There was one paper, though, which wasn't in the actual list but which I read because it was alluded to and was written by someone whose paper I had liked.
It was about reflexivity - basically, about accepting that every person - researcher, philosopher, whatever - is embedded in a cultural framework, that everyone has the education and family and neuronal patterns of themselves and not of any kind of imaginary 'everyperson'.
The way they approached this was not just to consider their own situation but to make it transparent. So, while part of the paper was expressing this view that in order to be transparent, writers should - in some way - make clear their own perspective, and part was done in the form of a sort of autobiographical note.
What really got me was that they quoted Nietzsche, James Rachels (whom I like) and Onora O'Neill (who I think was friends with Iris Murdoch) all saying that philosophers start from a moral intuition, as assumption, that cannot be logically proven, that either, say, deontology or consequentialism rules. But they never seem to acknowledge this. They try to make the grand claim that their thesis is THE thesis - but they can only use logic within the system of reference that they have already asserted without logical proof.
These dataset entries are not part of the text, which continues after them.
O 2.488 2.455 6.961
Si 3.104 3.962 6.962
O 7.571 10.186 7.439
O 4.598 0.019 7.483
O 9.974 0.565 7.503
O 3.237 8.404 8.14
Si 8.942 10.105 8.321
O 6.092 4.233 8.441
O 3.309 4.565 8.427
O 0.801 6.593 8.426
O 8.658 4.427 8.563
O 9.435 8.549 8.555
Si 4.135 9.627 8.768
Si 7.281 4.592 9.422
Si 10.43 7.565 9.429
O 3.122 0.183 9.47
O 8.806 0.24 9.765
Si 3.37 3.843 9.928
O 5.129 9.177 9.934
O 2.236 2.67 9.971
O 6.971 6.054 10.007
O 7.482 8.706 10.248
O 4.701 2.997 10.323
O 6.312 0.945 10.364
O 9.352 6.78 10.364
Si 2.33 1.125 10.482
O 9.607 2.417 10.527
O 0.919 8.244 10.55
O 0.841 0.51 10.603
O 7.219 3.483 10.599
Si 6.402 9.846 10.701
Si 7.821 7.204 10.769
Si 9.8 0.845 10.869
Si 6.028 2.419 11.009
O 3.172 4.973 11.055
Te 9.681 3.802 11.806
O 3.08 1.024 11.927
Si 1.227 8.126 12.158
O 9.318 0.168 12.269
O 7.534 7.226 12.335
O 6.534 9.887 12.328
O 0.69 2.932 12.454
O 2.167 6.87 12.455
O 6.021 2.415 12.637
Si 3.195 5.611 12.565
O 8.581 2.782 12.919
O 10.317 7.759 12.943
O 1.794 9.47 12.865
O 4.618 6.248 12.975
Si 2.678 0.275 13.309
O 7.005 4.751 13.364
Te 8.1 9.64 13.406
Si 7.13 3.186 13.581
O 2.656 4.522 13.649
O 10.222 4.926 13.754
Hf 6.341 6.506 13.889
O 4.052 10.231 14.031
V 10.045 6.557 14.223
O 2.017 1.365 14.301
Hf 1.304 3.211 14.328
O 7.667 0.604 14.44
O 6.191 8.65 14.739
O 8.553 6.823 14.844
O 9.941 2.381 15.236
O 7.27 2.813 15.158
O 0.86 6.766 15.354
O 5.806 5.863 15.642
Te 4.757 9.495 15.627
V 8.566 1.633 15.73
O 9.461 10.384 16.115
O 1.286 4.133 16.219
O 5.425 0.555 16.424
O 1.515 9.416 16.432
V 1.674 5.737 16.547
O 3.365 5.953 16.483
Si 4.903 5.357 16.853
O 4.851 3.755 16.976
V 0.319 10.193 17.168
O 8.216 1.857 17.412
O 0.804 1.279 17.569
Hf 5.246 2.038 17.889
O 0.964 6.281 17.954
O 5.328 6.184 18.159
O 3.512 1.616 18.524
O 0 9.261 18.806
O 2.66 4.128 18.927
Hf 1.705 2.36 19.02
O 6.678 3.623 19.026
O 3.161 8.015 19.004
O 6.599 8.887 18.994
O 10.131 3.377 19.197
Te 8.319 7.651 19.237
Hf 8.28 2.455 19.349
O 6.299 1.178 19.444
Hf 1.339 7.631 19.523
Hf 4.987 7.607 19.555
O 9.758 6.579 19.981
O 7.1 6.565 20.132
O 1.185 1.042 20.392
O 8.606 0.853 20.531
Hf 6.701 10.148 20.61
Hf 3.153 4.738 20.706
Hf 6.389 4.724 20.67
Hf 10.352 4.742 20.684
O 1.571 6.04 20.71
Hf 10.364 10.252 20.728
O 4.711 6.054 20.781
O 8.452 8.806 20.836
O 8.361 3.836 21.064
O 5.149 8.93 21.125
O 1.444 3.522 21.159
O 4.836 3.527 21.156
O 1.141 8.734 21.163
O 3.143 4.753 22.801
O 6.648 4.752 22.797
O 10.158 4.753 22.801
O 3.152 10.002 22.809
O 6.655 10.003 22.81
O 10.157 10.004 22.805
O 3.155 2.226 23.002
O 6.659 2.227 22.999
O 10.157 2.226 23.003
O 3.151 7.477 23.002
O 6.652 7.476 22.993
O 10.151 7.478 22.996
Hf 1.405 3.344 23.289
Hf 4.905 3.342 23.283
Hf 8.409 3.341 23.286
Hf 1.401 8.594 23.29
Hf 4.902 8.594 23.293
Hf 8.403 8.594 23.289
Hf 3.156 0.757 24.392
Hf 6.658 0.759 24.392
Hf 10.157 0.755 24.393
Hf 3.148 6.004 24.386
Hf 6.65 6.007 24.382
Hf 10.151 6.008 24.386
O 1.408 1.906 24.82
O 4.909 1.906 24.812
O 8.406 1.907 24.819
O 1.402 4.714 24.763
O 4.898 4.713 24.752
O 8.402 4.716 24.753
O 1.397 7.157 24.816
O 4.903 7.154 24.814
O 8.399 7.156 24.813
O 1.404 9.963 24.764
O 4.905 9.964 24.766
O 8.41 9.964 24.762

This relates to something IMcG talks about - Kurt Gödel's incompleteness theorem. Essentially, what that says is that inside every closed system there are things that the system cannot prove... he was really talking about mathematics and it's hellishly complicated... but the idea seems to be a useful corrective for hubris.
The paper I read asserted that there may be a responsibility for a philosopher and more strongly for a researcher to state clearly their stance - because the stance one takes will affect the questions one asks, the examples one focuses upon and the meaning one draws from any given evidence.
This, it seems to me, is practical. What's more, it made me feel less alone in my frustration with the occasional dogmatism of theorists. A bridge to the dreaded and beyond!!